Accessing any control register (read or write) when the processor is not in supervisor mode raises a privileged operation fault. Although it might seem useful to allow some of these registers to be accessible from user mode, doing so would violate Popek & Goldberg virtualization requirements because these are "behavior sensitive instructions."
Accessing an index not in this list has undefined behavior.
Index | Read/Write | Shared/Per-Thread | Description |
---|---|---|---|
0 | r | thread | Global Thread ID 1 |
1 | rw | shared | Exception Handler Address 2 |
2 | rw | thread | Trap PC 2 |
3 | r | thread | Trap Cause 2 |
4 | rw | thread | Processor flags 4 |
5 | r | thread | Access address of last memory trap 2 |
6 | r | shared | Count of processor cycles since reset |
7 | rw | shared | TLB miss handler address (physical address) 3 |
8 | rw | thread | Saved flags value 2 |
9 | rw | thread | Current address space ID 3 |
10 | rw | thread | Current page directory base 6 |
11 | rw | thread | Scratchpad register 0 5 |
12 | rw | thread | Scratchpad register 1 |
13 | rw | thread | Subcycle of instruction that a trap interrupted (for scatter/gather memory access) |
14 | rw | thread | Interrupt Enable 2 |
15 | w | thread | Interrupt Ack 2 |
16 | r | thread | Interrupt Pending 2 |
17 | rw | shared | Interrupt Trigger mode 2 |
18 | rw | shared | Bi-directional JTAG data transfer |
19 | r | thread | Index of last syscall instruction. |
20 | w | shared | Suspend thread 7 |
21 | w | shared | Resume thread 7 |
22 | w | shared | Performance counter 0 event select 8 |
23 | w | shared | Performance counter 1 event select |
24 | w | shared | Performance counter 0 low 32 bits |
25 | w | shared | Performance counter 0 high 32 bits |
26 | w | shared | Performance counter 1 low 32 bits |
27 | w | shared | Performance counter 1 high 32 bits |
-
Bits 31-2 are the core index, bits 1-0 are the thread ID (assuming four threads per core).
-
See Trap/Interrupt Handling section.
-
See Virtual Memory section.
-
Flags
Bit
Usage
0
Interrupt enable.
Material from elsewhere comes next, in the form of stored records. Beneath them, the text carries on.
Calculated properties

formula & space group & case & theory & remark & enthalpy of formation [eV atom⁻¹] & expt. \\
\hline
BiAlS₃ & P3m1 & - & PBE+D3(BJ) & - & -0.73 & - \\
Ag3Au & P-3m1 & - & PBEsol & - & -0.02 & - \\
BiSbI₆ & R3̄ & - & PBE+D3(BJ) & - & -0.74 & - \\
CaEu & P-6m2 & - & r2SCAN & - & -0.03 & - \\
As₂O₃ & Fdd2 & nanosheet, 1-layer & r²SCAN+D3(BJ) & - & -1.25 & - \\
In2GaAl9N12 & P31m & - & PET-MAD-S 1.6 (machine-learned potential) & - & -1.26 & - \\
Cu₂InAlO₄ & P2/m & - & r²SCAN+D3(BJ) & doubtful: it includes the strain energy of another functional's geometry & -1.78 & - \\
BiSbSe₂Te & P2/m & - & LDA & - & -0.20 & - \\
Al3P2As & P3m1 & - & PBE+D3(BJ) & doubtful: it includes the strain energy of another functional's geometry & -0.52 & - \\
GaAl₂N₃ & Cm & - & r2SCAN & doubtful: it includes the strain energy of another functional's geometry & -1.35 & - \\
TiS₂ & P3̄m1 & nanosheet, 1-layer & PBE+D3(BJ) & - & -1.32 & - \\
W₃SiC₄ & P4̄3m & - & PBEsol & - & 0.49 & - \\
Cu₂O & Pn3̄m & - & PBEsol & - & -0.41 & formation enthalpy = -168.6 kJ/mol, or -0.5825 eV/atom (cuprite, 298 K) \\
CdIn2Se4 & P-42m & - & r2SCAN & - & -0.73 & - \\
ZrTi₃Ge₄Si₄ & C222 & - & AM05 & doubtful: it includes the strain energy of another functional's geometry & -0.60 & - \\
HfSnSi₂O₈ & P1 & - & MACE-MPA-0 (machine-learned potential) & - & -2.67 & - \\
ScAl3O6 & P-3m1 & - & SevenNet-l3i5 (machine-learned potential) & - & -3.07 & - \\
Hg2SiO4 & Fddd & sheet, 1 layer & PBE+D3(BJ) & - & -1.17 & - \\
SiSe2 & Fdd2 & - & LDA & - & -0.38 & SiSe2 (Ibam): formation enthalpy = -180 kJ/mol (298 K, thermochemical tables) \\
Mg₃Zn₂O₅ & I4/mmm & - & PBE & - & -2.12 & - \\
PtCoGeSi & P4mm & - & PET-OMat-S (machine-learned potential) & - & -0.30 & - \\
Si₂CO₂ & I4̄m2 & nanosheet, 1-layer & PBE+D3(BJ) & - & -1.54 & - \\
Li₂BaSrF₆ & P4/mmm & - & LDA & doubtful: it includes the strain energy of another functional's geometry & -3.89 & - \\
GeHf₂N₄ & P2₁/m & - & PET-MAD-S 1.6+D3(BJ) (machine-learned potential) & - & -1.21 & - \\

Simulation summary

- C11H14N2O4 in P-1: r2SCAN+rVV10 shifted to the HSE06 gap computed onset above band gap 0.03 eV, onset of direct absorption at 10 per μm 2.80 eV, direct absorption at 589 nm 0.00 per μm, efficiency of an ideal solar cell 0.5 μm thick by direct absorption 5.7 %
- Sr3Cr(BO3)3 in R-3: r2SCAN+U bulk over shear modulus 1.87, longitudinal sound speed 6.30 km/s, transverse sound speed 3.52 km/s, mean sound speed 3.92 km/s, Debye temperature 514 K, minimum lattice thermal conductivity 1.4 W/(m K)
- NaBaAgH4 in P3m1: r²SCAN distance to the next valence band 0.29 eV
- LaFeGa4 in Pmma: r²SCAN elastic constant (C44) 53.9 GPa, elastic constant (C55) 31.6 GPa, elastic constant (C66) 67.0 GPa
- Nd2Zn5Pb in Cmcm: r²SCAN volume 20.9 Å³ per atom; vs experimental value: volume 21.12 Å³/atom (200 K, diffraction)
- Y3Cu2Ga4 in C2/m: r²SCAN mean Bader charge (Y) 1.65 e, mean Bader charge (Cu) -0.83 e, mean Bader charge (Ga) -0.82 e
- CaRu3O12 in R3c: HSE computed gap of one spin 3.83 eV
- Y2Pd3Zn5 in C2/c: r²SCAN nearest neighbours (Pd–Zn) 2.52 Å, nearest neighbours (Y–Pd) 2.87 Å
- Ba3CaBi2O9 in Immm: r²SCAN electron effective mass 0.49 electron masses
- La3Cu8Zn in P3m1: r²SCAN resistivity times mean free path along worst axis 31.7 ×10⁻¹⁶ Ω m²
- YbAs2O6 in P-31m: r²SCAN quadrupole coupling size (O) 6.89 MHz, highest NQR line (O) 1.86 MHz
- Y2Pd3AgAl4 in P-4m2: r²SCAN states at the Fermi level per eV per atom of its element (Y 4d) 1.09, states at the Fermi level per eV per atom of its element (Pd 4d) 0.24, states at the Fermi level per eV per atom of its element (Ag 4d) 0.087, states at the Fermi level per eV per atom of its element (Al 3p) 0.66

r2SCAN meta-GGA gives FeGaIr₄Mn₂ [I4/mmm, no. 139] a magnetization M of 0.00 Bohr magnetons per atom.

r2SCAN meta-GGA gives BiI₆LaLi₂ [P2₁/m, no. 11] a calculated density of 4.71 g/cc, a ΔE vs. competing phases of 69 meV per atom and a cohesive energy Ec of 2.96 eV/atom.

GW (G0W0 from r²SCAN) gives CsLuZn3Se5 [R3m] a theoretical VBM–CBM gap of 3.03 eV.

r²SCAN+rVV10 gives cubic perovskite Br₃CaCs [Pm-3m, no. 221] a G of 13.7 GPa and an elastic modulus (E) of 35 GPa.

Simulation summary

formula & case & theory & remark & defect level (+2/0) above EV of a-In2O3 [eV] \\
\hline
an O vacancy with added 2 F near the interface of amorphous HfO2 on amorphous In2O3 & 0.6 Å into the amorphous In2O3 from interface 1 & HISS & one site in one model; the same calculation in HSE06 missed its lab check & 1.34 \\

| crystal | symmetry | case | functional | remark | result |
|---|---|---|---|---|---|
| In3SbS2Se4 | Cm | - | DFT-LDA | - | hole mass (harmonic mean over directions) 0.500 m_e |
| thallium hexafluoroarsenate | R-3 | - | r²SCAN | doubtful | hole mass (harmonic mean over directions) 3.192 m_e |
| sodium chromite | C2/m | biaxial ε∥ = -1.5%, (001) plane | GGA-PBEsol | - | hole mass (harmonic mean over directions) 2.264 m_e; largest spin moment on one atom 2.651 μB; energy relative to the unstrained cell 4.544 meV/atom; mean in-plane stress, positive in tension -4.649 GPa |
| ordered In0.5Ga0.5S | P63mc | - | DFT-LDA | - | hole mass (harmonic mean over directions) 0.254 m_e |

Simulation summary

crystal	symmetry	system	measured	functional	result
triclinic PdNi7Si8	P-1, #2	carbon in an interstitial position (C_{i})	-	DFT (r2SCAN)	binding energy for single-C insertion -2.82 eV; volume change on inserting one C atom 8.7 Å3; change in total magnetic moment of the cell on adding one C atom 0.00 μB
orthorhombic ZnLa3O (130) surface	Cmcm, #63	-	-	r2SCAN+rVV10	work function Φ 2.78 eV
hexagonal GaSr3Na3As4	P6_3mc, #186	-	-	an optimally tuned hybrid (PBE-based, with a spin-orbit correction)	calculated optimally tuned hybrid-functional separation between the lowest direct gap and the fundamental gap 0.00 eV
orthorhombic GaCd2CuSe4	Pmn2_1, #31	-	-	DD-r2SCANH with spin-orbit coupling	calculated band gap Eg 1.35 eV
scheelite-type LaAsO4	-	-	-	hybrid DFT (HSE06)	calculated Eg^dir 6.35 eV; density 5.79 g/cm3; energy relative to competing phases 9 meV per atom
CaCuO2	P4/mmm	-	ordered moment = 0.51 μB (for Cu)	r2SCAN+rVV10	maximum local magnetic moment 0.47 μB; net magnetization 0.00 T; E(lowest non-FM order) − E(FM) -39 meV per magnetic atom
cubic Cs2CdFeC6N6	Fm-3m, #225	-	-	DFT (r2SCAN)	self-trapped hole level depth 1.44 eV; STH binding energy 0.66 eV
tetragonal Pt5CoFe2	P4/mmm, #123	-	-	DFT (r2SCAN)	maximum local magnetic moment 3.50 μB; net magnetization 1.10 T; magnitude of the spin polarization at the Fermi level 30 %; E(lowest non-FM order) − E(FM) 32 meV per magnetic atom
rhombohedral DyLiSe2 (10-14) surface	R-3m, #166	-	-	r2SCAN+rVV10	E_surf 0.59 J m-2
monoclinic Ga2Ag2Se3S	C2, #5	-	-	HSE06 with spin-orbit coupling	offset of the lowest direct bandgap above the fundamental bandgap (HSE06 hybrid functional with spin–orbit interaction) 0.00 eV; HSE06 band gap reduction due to spin-orbit coupling 0.04 eV
orthorhombic NiLa3	Pnma, #62	-	-	r2SCAN+rVV10	modulus of rigidity 14 GPa; Young's modulus 37 GPa
Pr6SiP4	Cmcm	-	-	r2SCAN+rVV10	enthalpy of formation -1.46 eV atom⁻¹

Calculated properties

[HSE06] rhombohedral Al4C3, +3% uniaxial deformation along [11-20]: calculated lowest direct bandgap = 2.848 eV
[PBEsol] tetragonal intermetallic SrMg2Lu [P4/mmm]: incompressibility = 31 GPa
[PET-OMat-S (machine-learned potential)] tetragonal CuAg2GeS4 [I-4]: volume = 21.2 Å³ per atom
[DD-r2SCANH] Ta3NbN4O4 [Cm]: calculated band gap E_g = 3.34 eV
[r²SCAN] monoclinic ordered Pb2SnSe0.5S0.5Te2 [Cm] (remark: doubtful): orientationally averaged effective hole mass (harmonic average) = 0.139 m_e
[AM05] CaPt2GaSi [I4mm]: heat of formation = -0.87 eV/atom
[MACE-MPA-0 (machine-learned potential)] Au3Cu5 [Cmmm], -1.2% biaxial strain in the (001) plane: volume = 14.3 Å³ per atom
[HSE06] tetragonal intermetallic Pt3Ni2Au [P4/mmm], under 2.5 GPa pressure (remark: doubtful): lowest q = 0 optical phonon frequency ν_opt (minus sign if imaginary) = -302.1 cm^-1
[r²SCAN] BaLaS2 [C2/m]: lattice parameter a = 7.434 angstrom, b-axis length = 4.296 angstrom, c lattice constant = 7.609 angstrom, calculated density = 4.921 g cm⁻³, average nearest-neighbour interatomic distance = 3.014 angstrom, average distance between S and its 6 nearest neighbours = 3.066 angstrom
[PET-MAD-S 1.6 (machine-learned potential)] tetragonal GaBaSiF [P4/nmm]: elastic stiffness c44 = 28.28 GPa, VRH Poisson's ratio = 0.308, isotropic aggregate V_P = 4.133 km/s, speed of sound (shear waves, polycrystal) = 2.179 km/s, Debye characteristic temperature from elastic data = 259.3 K
[r²SCAN] ErInCu4 [F-43m], on the lattice of ErAuCu4: mean density of states in a window of roughly ±0.2 eV centred on E_F = 0.396 states/eV per atom, spin polarization ratio near the Fermi energy = -76.36 %, maximum site-projected spin moment = 2.912 μB
[PBEsol] Cd2SnSeS3 [Cm]: total (electronic + ionic) dielectric constant = 9.7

Computed values

[LDA] MgAg2GeS4 (#82), (100)-oriented surface, 11.3 Å thick film (remark: doubtful: it includes the strain energy of another functional's geometry): surface formation energy = 0.7 J/m²
[LDA] Mg4Au5Al (#123), (110)-oriented surface, 9.2 Å thick film (remark: doubtful: it includes the strain energy of another functional's geometry): surface formation energy = 1.2 J/m²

The processor does not dispatch interrupts on the thread while this is 0.
1
MMU enable. When this is one, the TLB performs address translations for the current thread. If not, physical addresses are the same as virtual addresses.
2
Supervisor mode. This enables access to memory pages with the supervisor bit set and system instructions described elsewhere in this document (eret, setcr, etc.)
-
Available to stash general purpose register values temporarily during the interrupt service routine.
-
Since TLB misses are handled by software, this is just a convenient way to pass the page directory pointer to the TLB miss handler routine. However, if a hardware page walker were implemented, it would read from this register.
-
These registers are shared by all cores. Each bit corresponds to a thread, all cores are represented in order. When writing to the resume register, any bits that are 1 will wake the corresponding thread. Bits with zeroes are unaffected. The suspend register works similarly.
-
The following performance events are available
Index
Event
0
Interrupt
1
Store rollback
2
Store
3
Instruction retired
4
Instruction issued
5
L1 instruction cache miss
6
L1 instruction cache hit
7
Instruction TLB miss
8
L1 data cache miss
9
L1 data cache hit
10
Data TLB miss
11
Unconditional branch
12
Conditional branch, taken
13
Conditional branch, not taken
A branch instruction causes the program counter to jump to another address. A conditional branch uses the value in source scalar register to determine whether to take the branch.
b label
b s0
bnz s0, label
bz s0, label
call label
call s0
eret
-
src – Source register, described below
-
offset - Signed offset to destination address, divided by four bytes, from the branching instruction (dest_pc - source_pc) / 4. For example, if an instruction at address 0x1000 branchs to address 0x1234, the offset field contains 0x8d. For a 20-bit offset, the maximum range is ±4MB. For a 25-bit offset, the maximum range is ±128MB.
-
op – Operation:
Value
Enc
Mnemonic
Description
000
A
b
Branch unconditionally to address in src
001
A
bz
If value in src is zero, branch to address indicated by offset.
010
A
bnz
If value in src is not zero, branch to address indicated by offset.
011
B
b
Branch unconditionally to branch to address indicated by offset.
100
B
call
Branch to branch to address indicated by offset and save pc + 4 into ra (return address) register, index 31
110
A
call
Branch to address in src and save pc + 4 into ra register
111
A
eret
Return from exception. Jump to address in control register 2 and copy previous control register state back to current (see Trap/Interrupt Handling section for more details). This raises a privileged operation fault if not executed in supervisor mode.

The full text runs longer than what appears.